> _What is needed_
Word for word, set down the full listing below.

> _Collected data_
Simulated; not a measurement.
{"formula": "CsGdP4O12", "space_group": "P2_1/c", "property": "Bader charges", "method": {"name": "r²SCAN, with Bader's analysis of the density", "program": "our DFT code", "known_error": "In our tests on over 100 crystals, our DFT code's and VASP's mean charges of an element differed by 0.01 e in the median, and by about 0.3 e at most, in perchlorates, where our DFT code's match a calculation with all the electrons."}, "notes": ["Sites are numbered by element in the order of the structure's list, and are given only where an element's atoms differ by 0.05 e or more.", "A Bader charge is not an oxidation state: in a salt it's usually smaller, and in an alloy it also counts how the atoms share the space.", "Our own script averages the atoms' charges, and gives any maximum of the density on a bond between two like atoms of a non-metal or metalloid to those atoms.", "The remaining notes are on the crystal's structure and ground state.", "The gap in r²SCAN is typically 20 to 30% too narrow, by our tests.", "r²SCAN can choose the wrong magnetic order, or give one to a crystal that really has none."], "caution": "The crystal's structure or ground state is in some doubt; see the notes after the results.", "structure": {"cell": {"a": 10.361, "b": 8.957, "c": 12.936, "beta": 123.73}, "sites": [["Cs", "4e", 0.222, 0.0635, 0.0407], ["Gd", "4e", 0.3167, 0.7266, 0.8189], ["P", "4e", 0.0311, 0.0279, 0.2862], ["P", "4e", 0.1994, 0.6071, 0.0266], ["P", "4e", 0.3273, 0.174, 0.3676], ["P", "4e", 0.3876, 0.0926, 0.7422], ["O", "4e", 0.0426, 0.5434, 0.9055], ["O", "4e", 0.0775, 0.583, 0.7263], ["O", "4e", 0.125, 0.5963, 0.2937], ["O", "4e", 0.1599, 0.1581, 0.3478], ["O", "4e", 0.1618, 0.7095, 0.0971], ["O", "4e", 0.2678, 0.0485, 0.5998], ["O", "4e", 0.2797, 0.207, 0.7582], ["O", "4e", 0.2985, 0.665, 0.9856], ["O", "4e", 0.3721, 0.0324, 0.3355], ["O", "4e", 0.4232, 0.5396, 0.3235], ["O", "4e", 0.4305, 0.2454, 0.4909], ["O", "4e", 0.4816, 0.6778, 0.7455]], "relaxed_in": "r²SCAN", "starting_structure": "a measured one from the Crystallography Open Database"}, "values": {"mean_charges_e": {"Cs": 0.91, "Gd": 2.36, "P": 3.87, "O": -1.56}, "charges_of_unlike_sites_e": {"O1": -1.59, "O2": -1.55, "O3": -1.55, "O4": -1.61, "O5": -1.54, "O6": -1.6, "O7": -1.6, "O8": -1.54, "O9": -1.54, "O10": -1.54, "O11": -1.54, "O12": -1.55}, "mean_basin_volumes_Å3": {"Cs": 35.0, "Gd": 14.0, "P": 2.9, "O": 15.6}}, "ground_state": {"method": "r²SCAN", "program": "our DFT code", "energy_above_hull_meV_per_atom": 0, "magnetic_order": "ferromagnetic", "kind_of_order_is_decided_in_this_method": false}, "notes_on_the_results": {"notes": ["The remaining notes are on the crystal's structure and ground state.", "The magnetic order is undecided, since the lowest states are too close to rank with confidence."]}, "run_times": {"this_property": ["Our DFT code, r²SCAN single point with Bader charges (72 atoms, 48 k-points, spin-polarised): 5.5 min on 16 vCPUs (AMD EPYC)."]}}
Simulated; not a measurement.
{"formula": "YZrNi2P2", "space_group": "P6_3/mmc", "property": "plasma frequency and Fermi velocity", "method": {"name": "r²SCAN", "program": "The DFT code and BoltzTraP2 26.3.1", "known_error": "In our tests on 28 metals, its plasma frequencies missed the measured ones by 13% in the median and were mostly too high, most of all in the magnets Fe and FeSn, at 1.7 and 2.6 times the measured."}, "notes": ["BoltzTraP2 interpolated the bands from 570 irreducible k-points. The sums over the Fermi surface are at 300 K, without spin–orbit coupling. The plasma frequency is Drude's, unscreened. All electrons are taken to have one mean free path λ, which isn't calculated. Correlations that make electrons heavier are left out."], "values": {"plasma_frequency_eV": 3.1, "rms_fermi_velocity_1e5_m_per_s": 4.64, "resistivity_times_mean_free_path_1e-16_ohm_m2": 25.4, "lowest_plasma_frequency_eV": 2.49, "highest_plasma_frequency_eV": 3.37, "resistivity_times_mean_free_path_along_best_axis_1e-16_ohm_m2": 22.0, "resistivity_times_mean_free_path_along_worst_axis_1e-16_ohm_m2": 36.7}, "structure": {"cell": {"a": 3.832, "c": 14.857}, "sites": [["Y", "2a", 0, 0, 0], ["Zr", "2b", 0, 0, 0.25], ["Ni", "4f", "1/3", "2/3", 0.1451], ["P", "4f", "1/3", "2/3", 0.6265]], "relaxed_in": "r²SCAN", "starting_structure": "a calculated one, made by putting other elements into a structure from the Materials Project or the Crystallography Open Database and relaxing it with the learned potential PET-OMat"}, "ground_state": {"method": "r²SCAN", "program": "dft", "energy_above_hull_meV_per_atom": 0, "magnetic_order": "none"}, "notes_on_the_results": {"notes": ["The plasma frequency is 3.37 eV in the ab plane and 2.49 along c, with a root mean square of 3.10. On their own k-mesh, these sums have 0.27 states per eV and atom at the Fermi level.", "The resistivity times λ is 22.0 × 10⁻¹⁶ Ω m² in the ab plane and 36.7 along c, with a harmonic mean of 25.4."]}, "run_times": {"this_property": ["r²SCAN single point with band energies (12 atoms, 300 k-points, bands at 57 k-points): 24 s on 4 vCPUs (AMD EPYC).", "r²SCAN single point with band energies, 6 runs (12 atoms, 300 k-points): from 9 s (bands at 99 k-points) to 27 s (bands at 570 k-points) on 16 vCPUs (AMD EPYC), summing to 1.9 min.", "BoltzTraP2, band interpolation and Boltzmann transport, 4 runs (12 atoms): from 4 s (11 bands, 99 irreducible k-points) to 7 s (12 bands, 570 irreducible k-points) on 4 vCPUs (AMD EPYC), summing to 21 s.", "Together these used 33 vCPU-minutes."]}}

> _Solved problem_
Simulated; not a measurement.
{"formula": "CsGdP4O12", "space_group": "P2_1/c", "property": "Bader charges", "method": {"name": "r²SCAN, with Bader's analysis of the density", "program": "our DFT code", "known_error": "In our tests on over 100 crystals, our DFT code's and VASP's mean charges of an element differed by 0.01 e in the median, and by about 0.3 e at most, in perchlorates, where our DFT code's match a calculation with all the electrons."}, "notes": ["Sites are numbered by element in the order of the structure's list, and are given only where an element's atoms differ by 0.05 e or more.", "A Bader charge is not an oxidation state: in a salt it's usually smaller, and in an alloy it also counts how the atoms share the space.", "Our own script averages the atoms' charges, and gives any maximum of the density on a bond between two like atoms of a non-metal or metalloid to those atoms.", "The remaining notes are on the crystal's structure and ground state.", "The gap in r²SCAN is typically 20 to 30% too narrow, by our tests.", "r²SCAN can choose the wrong magnetic order, or give one to a crystal that really has none."], "caution": "The crystal's structure or ground state is in some doubt; see the notes after the results.", "structure": {"cell": {"a": 10.361, "b": 8.957, "c": 12.936, "beta": 123.73}, "sites": [["Cs", "4e", 0.222, 0.0635, 0.0407], ["Gd", "4e", 0.3167, 0.7266, 0.8189], ["P", "4e", 0.0311, 0.0279, 0.2862], ["P", "4e", 0.1994, 0.6071, 0.0266], ["P", "4e", 0.3273, 0.174, 0.3676], ["P", "4e", 0.3876, 0.0926, 0.7422], ["O", "4e", 0.0426, 0.5434, 0.9055], ["O", "4e", 0.0775, 0.583, 0.7263], ["O", "4e", 0.125, 0.5963, 0.2937], ["O", "4e", 0.1599, 0.1581, 0.3478], ["O", "4e", 0.1618, 0.7095, 0.0971], ["O", "4e", 0.2678, 0.0485, 0.5998], ["O", "4e", 0.2797, 0.207, 0.7582], ["O", "4e", 0.2985, 0.665, 0.9856], ["O", "4e", 0.3721, 0.0324, 0.3355], ["O", "4e", 0.4232, 0.5396, 0.3235], ["O", "4e", 0.4305, 0.2454, 0.4909], ["O", "4e", 0.4816, 0.6778, 0.7455]], "relaxed_in": "r²SCAN", "starting_structure": "a measured one from the Crystallography Open Database"}, "values": {"mean_charges_e": {"Cs": 0.91, "Gd": 2.36, "P": 3.87, "O": -1.56}, "charges_of_unlike_sites_e": {"O1": -1.59, "O2": -1.55, "O3": -1.55, "O4": -1.61, "O5": -1.54, "O6": -1.6, "O7": -1.6, "O8": -1.54, "O9": -1.54, "O10": -1.54, "O11": -1.54, "O12": -1.55}, "mean_basin_volumes_Å3": {"Cs": 35.0, "Gd": 14.0, "P": 2.9, "O": 15.6}}, "ground_state": {"method": "r²SCAN", "program": "our DFT code", "energy_above_hull_meV_per_atom": 0, "magnetic_order": "ferromagnetic", "kind_of_order_is_decided_in_this_method": false}, "notes_on_the_results": {"notes": ["The remaining notes are on the crystal's structure and ground state.", "The magnetic order is undecided, since the lowest states are too close to rank with confidence."]}, "run_times": {"this_property": ["Our DFT code, r²SCAN single point with Bader charges (72 atoms, 48 k-points, spin-polarised): 5.5 min on 16 vCPUs (AMD EPYC)."]}}
Simulated; not a measurement.
{"formula": "YZrNi2P2", "space_group": "P6_3/mmc", "property": "plasma frequency and Fermi velocity", "method": {"name": "r²SCAN", "program": "The DFT code and BoltzTraP2 26.3.1", "known_error": "In our tests on 28 metals, its plasma frequencies missed the measured ones by 13% in the median and were mostly too high, most of all in the magnets Fe and FeSn, at 1.7 and 2.6 times the measured."}, "notes": ["BoltzTraP2 interpolated the bands from 570 irreducible k-points. The sums over the Fermi surface are at 300 K, without spin–orbit coupling. The plasma frequency is Drude's, unscreened. All electrons are taken to have one mean free path λ, which isn't calculated. Correlations that make electrons heavier are left out."], "values": {"plasma_frequency_eV": 3.1, "rms_fermi_velocity_1e5_m_per_s": 4.64, "resistivity_times_mean_free_path_1e-16_ohm_m2": 25.4, "lowest_plasma_frequency_eV": 2.49, "highest_plasma_frequency_eV": 3.37, "resistivity_times_mean_free_path_along_best_axis_1e-16_ohm_m2": 22.0, "resistivity_times_mean_free_path_along_worst_axis_1e-16_ohm_m2": 36.7}, "structure": {"cell": {"a": 3.832, "c": 14.857}, "sites": [["Y", "2a", 0, 0, 0], ["Zr", "2b", 0, 0, 0.25], ["Ni", "4f", "1/3", "2/3", 0.1451], ["P", "4f", "1/3", "2/3", 0.6265]], "relaxed_in": "r²SCAN", "starting_structure": "a calculated one, made by putting other elements into a structure from the Materials Project or the Crystallography Open Database and relaxing it with the learned potential PET-OMat"}, "ground_state": {"method": "r²SCAN", "program": "dft", "energy_above_hull_meV_per_atom": 0, "magnetic_order": "none"}, "notes_on_the_results": {"notes": ["The plasma frequency is 3.37 eV in the ab plane and 2.49 along c, with a root mean square of 3.10. On their own k-mesh, these sums have 0.27 states per eV and atom at the Fermi level.", "The resistivity times λ is 22.0 × 10⁻¹⁶ Ω m² in the ab plane and 36.7 along c, with a harmonic mean of 25.4."]}, "run_times": {"this_property": ["r²SCAN single point with band energies (12 atoms, 300 k-points, bands at 57 k-points): 24 s on 4 vCPUs (AMD EPYC).", "r²SCAN single point with band energies, 6 runs (12 atoms, 300 k-points): from 9 s (bands at 99 k-points) to 27 s (bands at 570 k-points) on 16 vCPUs (AMD EPYC), summing to 1.9 min.", "BoltzTraP2, band interpolation and Boltzmann transport, 4 runs (12 atoms): from 4 s (11 bands, 99 irreducible k-points) to 7 s (12 bands, 570 irreducible k-points) on 4 vCPUs (AMD EPYC), summing to 21 s.", "Together these used 33 vCPU-minutes."]}}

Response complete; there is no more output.